Basically Nix and NixOS is rethinking how building/deploying/packaging does it offers many benefits, CMS like ansible/saltstack/chef/puppet/cfengine etc are no longer needed. It can be used for having comon developement environment, can be used for building, ci/cd etc.
Nixos keeps the entire system state based on a declaration and lets you move back/forward on whole system configurations super quick.
Ansible and salt does not really declare a complete system state but rather try to manipulate the underlying system. Ansible keeps no state at all actually.
Nixos+pkg is all about declaring and keeping a state of a machine as much as reasonably possible. It has it’s flaws but the end result is still much more coherent and predictable compared to traditional configuration management.

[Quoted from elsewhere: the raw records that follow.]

Relaxed point defects in SN2Ca4 (Pnma)

Each is one defect in a periodic cell, named by the atoms that it adds and removes. Nearby atoms may have rearranged, and its site needn't be the most stable one. Unless it was free, the lattice is the bulk crystal's, which may come from another functional.

One N vacancy (Ca48N23S12, net moment 1 μB), relaxed in r2SCAN:
83
Lattice="10.9262 0 0 0 11.023 0 10.9262 11.023 12.9492" pbc="T T T"
Ca 6.796 0.919 0.321
Ca 6.781 4.596 0.265
Ca 6.781 8.264 0.265
Ca 10.126 0.919 0.943
Ca 10.117 4.587 0.95
Ca 10.117 8.273 0.95
N 11.715 2.754 1.395
N 4.629 4.598 1.37
N 11.714 6.43 1.411
N 4.629 8.262 1.37
N 11.715 10.107 1.395
N 4.628 11.942 1.389
S 8.149 6.43 2.044
S 8.159 2.76 2.07
Ca 2.278 4.592 2.109
Ca 2.278 8.268 2.109
S 8.159 10.101 2.07
Ca 2.28 11.942 2.118
Ca 5.241 2.77 2.767
Ca 5.236 6.43 2.775
Ca 5.241 10.09 2.767
Ca 10.704 6.43 3.689
Ca 10.707 10.106 3.696
Ca 10.707 13.777 3.696
Ca 7.743 4.599 4.344
Ca 7.743 8.261 4.344
S 13.595 6.43 4.427
S 13.592 10.089 4.387
Ca 7.752 11.942 4.358
S 13.592 13.794 4.387
N 10.081 4.596 5.099
N 6.246 6.43 5.057
N 10.081 8.264 5.099
N 6.234 10.11 5.065
N 10.087 11.942 5.103
N 6.234 13.774 5.065
Ca 4.645 11.942 5.418
Ca 15.545 8.267 5.507
Ca 15.545 15.616 5.507
Ca 12.218 8.264 6.217
Ca 12.266 11.942 6.229
Ca 12.218 15.62 6.217
Ca 9.611 6.43 6.713
Ca 9.627 10.111 6.726
Ca 9.627 13.772 6.726
Ca 17.182 6.43 7.423
Ca 6.334 9.997 7.402
Ca 6.334 13.886 7.402
N 11.759 17.453 7.839
N 15.586 8.264 7.871
N 11.723 10.066 7.864
N 11.723 13.817 7.864
N 15.586 15.62 7.871
S 8.243 8.252 8.52
S 8.215 11.942 8.501
S 8.243 15.631 8.52
Ca 14.041 10.026 8.611
Ca 14.041 13.857 8.611
Ca 14.1 17.453 8.599
Ca 11.155 11.942 9.241
Ca 11.113 8.248 9.252
Ca 11.113 15.635 9.252
Ca 16.609 15.585 10.182
Ca 16.609 19.322 10.182
Ca 16.705 11.942 10.292
Ca 19.591 10.102 10.844
Ca 19.591 13.781 10.844
Ca 19.557 17.453 10.839
S 13.755 11.942 10.871
S 13.708 15.62 10.915
S 13.708 19.287 10.915
N 10.154 11.942 11.523
N 10.13 15.619 11.538
N 10.13 19.288 11.538
N 17.218 17.453 11.568
N 17.272 10.106 11.659
N 17.272 13.777 11.659
Ca 11.752 13.777 11.987
Ca 11.734 17.453 12.002
Ca 11.752 21.129 11.987
Ca 15.097 13.777 12.708
Ca 15.09 17.453 12.694
Ca 15.097 21.13 12.708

you can take any nixos configuration and turn it into a cloud image https://github.com/nix-community/nixos-generators
You can take any nix package and turn it into a docker image https://news.ycombinator.com/item?id=20720922 https://news.ycombinator.com/item?id=18111954
You can even use Nix to create and deploy cloud resources ala Terraform:
github.com/nixos/nixops
Some other notable uses of Nix in cloud native landscape:
https://github.com/saschagrunert/kubernix - a KIND alternative
https://github.com/xtruder/kubenix a Nix DSL for defining and deploying entire kubernetes clusters + deployments (combines nix's docker image building support and deployment support for and end to end cloud-native solution)
I personally think Nix should heavily market itself to the CLoud Native buzzword hype train. as it's my favourite weapon in this space
What you can do, though, is use Nix to build a container image with an nginx config. You just can't use the abstractions present in NixOS as-is to generate the nginx config, you'd have to write the nginx config yourself (just as you would if you use a Dockerfile). You could perhaps re-use parts, or modify the NixOS modules, though.
If you're interested, you can probably get an invite from @supermario on the elm slack, or on: https://lamdera.app/
Disclaimer: I'm not affiliated with the project, but I've met Mario in person and he's a cool dude with great ideas ;)
Are you objecting to holding all state in a database, or something else? If so, the only real alternative is to have individual servers hold state, which seems like a poor choice; one way or another you're going to hit the CAP theorem, and databases are well-optimized for getting you the best results from CAP that you're going to.